Spatial differencing for sample selection models

Keynes College

by Alex Klein and Guy Tchuente, discussion paper KDPE 1701, December 2016.

Non-technical summary

This paper offers an identification strategy in the situation when researchers work with crosssectional data, face unobserved heterogeneity causing endogeneity problem, lack instrumental variables and, on top of it, face sample selection problem. To accomplish that, we take advantage of recent advances of spatial econometrics. What motives us to consider the case of cross-sectional data which data generating process involves sample selection and seemingly unsolvable problem of endogeneity and no instrumental variables?

Recent decades have witnessed a rise of panel data sets which was accompanied by the proliferation of estimation techniques attempting to take advantage of the time and cross section dimension to identify the causal effect of regressors on the variables of interest. Similarly, considerable advances were made in the areas of weak instrumental variable estimation techniques and imperfect instruments. All of this offers researchers various identification strategies which help them to identify vast variety of empirical models even in the situations when strong instrumental variables are not available or exclusion restrictions would not necessarily hold. But what if panel data sets or instrumental variables are not readily available to researchers?

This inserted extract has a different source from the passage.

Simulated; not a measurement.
{"formula": "ZrV2Se4", "space_group": "Cm", "property": "phonon spectrum", "method": {"name": "harmonic phonons by finite displacements in r²SCAN", "program": "The DFT code for the forces and phonopy 4.13 for the interpolation, with our own scripts for the force constants and sums", "known_error": "In our tests of r²SCAN on magnetic insulators, mostly with a U, the highest optical frequency at Γ, without any longitudinal shift, was typically 1% from the measured one and at worst 35% (17 crystals), and the entropy, which lacks the spins' part, up to 22% too low (4)."}, "notes": ["The force constants are from frozen waves at 8 distinct wavevectors, on a superlattice that is at least 7 Å across.", "Its magnetic state has less symmetry than its space group, as has any distortion that comes with it, which can split modes, and where it makes two kinds of one named point, the softer is listed.", "The LO–TO splitting is from Born charges and ε∞ found by perturbation theory with PBEsol+U, on the crystal as relaxed in PBEsol+U, with a U of 2.4 eV on V, so the longitudinal modes and the highest frequency are less sure than the rest.", "The optical frequencies at Γ are without the shift of the longitudinal modes.", "On a superlattice under 10 Å across the displacements may be off by 5% or more, since it has few of the long waves on which they rest.", "The sums over the modes are given whether or not the crystal survives to each temperature, and leave out anharmonicity, thermal expansion and the spins' part.", "An instability between the calculated wavevectors could be missed, as could a weak one to a uniform strain.", "The Debye temperature is that of a Debye spectrum with the same mean frequency, and can lie far from the usual one, which rests on the sound waves.", "The dispersion's lines are in the reciprocal axes of the conventional cell, and run from Γ up to the wave that doubles the primitive cell. A point with * is interpolated, which is least sure for the lowest branches, and can make a real mode imaginary. At ζ = 0 the longitudinal modes have their shift for that direction. On a superlattice under 10 Å across, a low mode with * can be off by half or more, as one was in our test of HfVGe. The moments make some equivalent directions unlike. Each line is only one of those, and its indices don't say which.", "Wavevectors q are in the reciprocal axes of the conventional cell.", "The remaining notes are on the crystal's structure and ground state.", "r²SCAN can choose the wrong magnetic order, or give one to a crystal that really has none."], "caution": "The crystal's structure or ground state is in some doubt; see the notes after the results.", "values": {"has_imaginary_modes": false, "highest_frequency_cm-1": 286, "optical_frequencies_at_gamma_cm-1": [91, 101, 123, 126, 131, 159, 166, 172, 176, 190, 196, 212, 218, 225, 230, 241, 252, 272], "highest_longitudinal_frequency_at_gamma_cm-1": 281, "frequencies_at_zone_boundary_cm-1": {"q = (1, 0, 1/2)": [48, 49, 87, 91, 97, 112, 122, 123, 154, 160, 171, 174, 191, 203, 218, 223, 227, 234, 243, 256, 265], "q = (1, 0, 0)": [60, 69, 87, 89, 92, 108, 112, 134, 151, 156, 168, 170, 184, 207, 214, 222, 227, 231, 243, 249, 286], "q = (0, 0, 1/2)": [63, 68, 78, 81, 102, 108, 115, 135, 161, 162, 169, 171, 188, 201, 213, 217, 222, 228, 247, 256, 273], "q = (1/2, 1/2, 1/2)": [84, 88, 102, 105, 114, 130, 131, 143, 159, 164, 168, 189, 194, 198, 207, 211, 219, 225, 237, 251, 257], "q = (1/2, 1/2, 0)": [86, 94, 98, 112, 123, 124, 137, 146, 152, 168, 169, 188, 195, 201, 206, 210, 222, 227, 232, 240, 255]}, "dispersion_cm-1": {"(ζ, 0, 0)": {"ζ = 0": [0, 0, 0, 91, 102, 124, 126, 132, 159, 166, 173, 176, 190, 198, 212, 220, 227, 232, 242, 252, 281], "ζ = 1/4*": [19, 21, 30, 92, 102, 122, 125, 130, 158, 165, 171, 175, 190, 200, 213, 219, 226, 231, 243, 251, 282], "ζ = 1/2*": [38, 41, 58, 92, 101, 118, 119, 130, 157, 161, 169, 173, 187, 205, 216, 217, 226, 230, 244, 250, 284], "ζ = 3/4*": [53, 58, 80, 91, 96, 110, 114, 132, 155, 156, 168, 171, 184, 207, 214, 221, 227, 230, 244, 249, 286], "ζ = 1": [60, 69, 87, 89, 92, 108, 112, 134, 151, 156, 168, 170, 184, 207, 214, 222, 227, 231, 243, 249, 286]}, "(0, ζ, 0)": {"ζ = 0": [0, 0, 0, 96, 101, 123, 127, 131, 160, 166, 172, 189, 195, 196, 214, 218, 227, 240, 244, 252, 272], "ζ = 1/4*": [54, 67, 88, 102, 120, 124, 137, 146, 151, 154, 165, 177, 189, 208, 215, 219, 224, 228, 240, 252, 259], "ζ = 1/2*": [90, 92, 97, 106, 122, 127, 140, 146, 151, 168, 172, 184, 196, 200, 204, 215, 220, 225, 234, 241, 254], "ζ = 3/4*": [75, 81, 85, 105, 110, 120, 125, 141, 148, 164, 170, 185, 202, 206, 209, 217, 220, 227, 235, 243, 266], "ζ = 1": [60, 69, 87, 89, 92, 108, 112, 134, 151, 156, 168, 170, 184, 207, 214, 222, 227, 231, 243, 249, 286]}, "(0, 0, ζ)": {"ζ = 0": [0, 0, 0, 91, 103, 123, 126, 132, 159, 166, 173, 176, 190, 200, 212, 218, 226, 231, 241, 260, 277], "ζ = 1/8*": [20, 21, 34, 92, 103, 115, 123, 139, 159, 161, 174, 177, 190, 203, 212, 217, 224, 229, 244, 259, 277], "ζ = 1/4*": [39, 40, 64, 91, 98, 109, 120, 142, 158, 160, 173, 176, 188, 206, 212, 214, 223, 227, 247, 257, 275], "ζ = 3/8*": [55, 57, 81, 87, 94, 108, 116, 138, 160, 162, 171, 173, 188, 203, 212, 216, 223, 227, 248, 256, 274], "ζ = 1/2": [63, 68, 78, 81, 102, 108, 115, 135, 161, 162, 169, 171, 188, 201, 213, 217, 222, 228, 247, 256, 273]}}, "density_of_states": {"bin_width_cm-1": 20, "percent_of_modes": [0, 1, 2, 4, 10, 10, 8, 10, 9, 9, 14, 12, 9, 2, 0]}, "mean_frequency_cm-1": 168, "mean_frequency_by_element_cm-1": {"Zr": 163, "V": 189, "Se": 158}, "debye_temperature_of_the_mean_frequency_K": 322, "widest_gap_cm-1": 0, "zero_point_energy_meV_per_atom": 31.2, "vibrational_free_energy_meV_per_atom": {"50 K": 31, "100 K": 27, "200 K": 9, "298 K": -20, "600 K": -152, "1000 K": -387}, "vibrational_entropy_J_per_K_mol_atoms": {"50 K": 2.8, "100 K": 10.5, "200 K": 23.8, "298 K": 32.9, "600 K": 49.8, "1000 K": 62.4}, "isochoric_heat_capacity_J_per_K_mol_atoms": {"50 K": 6.5, "100 K": 15.7, "200 K": 21.9, "298 K": 23.5, "600 K": 24.6, "1000 K": 24.8}, "isochoric_specific_heat_at_298_K_J_per_g_K": 0.323, "mean_on_site_force_constant_N_per_m": {"Zr": 167, "V": 116, "Se": 131}, "rms_displacement_along_one_axis_at_298_K_Å": {"Zr": 0.081, "V": 0.086, "Se": 0.082}, "rms_displacement_along_one_axis_at_0_K_Å": {"Zr": 0.038, "V": 0.045, "Se": 0.04}, "rms_displacement_by_axis_at_298_K_Å": {"Zr": {"a": 0.081, "b": 0.076, "c": 0.086}, "V": {"a": 0.084, "b": 0.09, "c": 0.085}, "Se": {"a": 0.083, "b": 0.081, "c": 0.08}}}, "structure": {"cell": {"a": 13.728, "b": 3.717, "c": 6.501, "beta": 116.84}, "sites": [["Zr", "2a", 0, 0, 0], ["V", "2a", 0.2559, 0, 0.2853], ["V", "2a", 0.5111, 0, 0.5727], ["Se", "2a", 0.1404, 0, 0.8331], ["Se", "2a", 0.3673, 0, 0.7286], ["Se", "2a", 0.626, 0, 0.3228], ["Se", "2a", 0.888, 0, 0.2654]], "relaxed_in": "r²SCAN", "starting_structure": "a calculated one, made by putting other elements into a structure from the Materials Project or the Crystallography Open Database and relaxing it with the learned potential PET-OMat"}, "ground_state": {"method": "r²SCAN", "program": "dft", "energy_above_hull_meV_per_atom": 0, "magnetic_order": "antiferromagnetic"}, "notes_on_the_results": {"notes": ["The zone's boundary is listed only where a wave doubles the cell. The softest mode there has 59% of its kinetic energy on Se, 21% on Zr and 20% on V.", "The spectrum has no gap wider than 6 cm⁻¹.", "The forces are those of its calculated antiferromagnetic order at 0 K.", "The remaining notes are on the crystal's structure and ground state.", "In its magnetic order, a distortion shifts atoms by up to 0.02 Å, which is averaged out in the structure that is given.", "Without a U, the gap in r²SCAN of a compound with moments on an open d shell can be several times too narrow."]}, "run_times": {"this_property": ["r²SCAN single point, 190 runs (spin-polarised): from 25 s (14 atoms, 216 k-points) to 2.3 min (28 atoms, 108 k-points) on 16 vCPUs, summing to 4.0 h.", "PBEsol+U single point, 4 runs (14 atoms, spin-polarised): from 15 s (3×3×3 k-mesh, light settings) to 34 s (48 k-points) on 4 vCPUs (AMD EPYC), summing to 97 s.", "PBEsol+U single point, 2 runs (14 atoms, spin-polarised): 33 s (150 k-points) and 46 s (192 k-points) on 16 vCPUs (AMD EPYC).", "PBEsol+U search for the lowest filling of the orbitals, 2 runs (14 atoms, 8 k-points, spin-polarised, light settings): 8 to 11 s each on 4 vCPUs (AMD EPYC).", "PBEsol+U relaxation (14 atoms, 64 k-points, spin-polarised, 6 steps): 28 s on 16 vCPUs (AMD EPYC).", "PBEsol+U single point with band energies, 3 runs (14 atoms, 150 k-points, spin-polarised): from 26 s (bands at 15 k-points) to 90 s (bands at 259 k-points) on 16 vCPUs (AMD EPYC), summing to 2.4 min.", "PBEsol+U DFPT permittivity and Born charges with their ground state (14 atoms, 150 k-points, 252-point k-mesh for the density and further k-points of its own for the field's response, spin-polarised): 6.1 min on 32 vCPUs (AMD EPYC).", "phonopy, phonon spectrum and thermal properties from given force constants (7 atoms): 3 s on 4 vCPUs (AMD EPYC).", "phonopy, phonon density of states from given force constants (7 atoms): 2 s on 4 vCPUs (AMD EPYC).", "phonopy, phonon dispersion from given force constants (7 atoms): 2 s on 4 vCPUs (AMD EPYC).", "Together these used 68 vCPU-hours."]}}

There are three broad possibilities. One is to dispense of causality claim and consider the regression results as sophisticated correlations. Second solution is offered by the literature identifying causal effect with higher moments. Third solution is spatial differencing in which empirical model takes advantage of the spatial dimension of the data to control for unobserved heterogeneity that might render estimator biased and inconsistent. Our paper contributes to that literature. Spatial differencing has been used only in the context of linear regressions so far. We extend this approach to cross-section data with sample-selection. Specifically, we offer a solution to the problem of differencing out spatial unobserved effects when nonlinear element – in our case Mill’s ratio – is present, propose estimation procedure, and derive formula for estimating standard errors.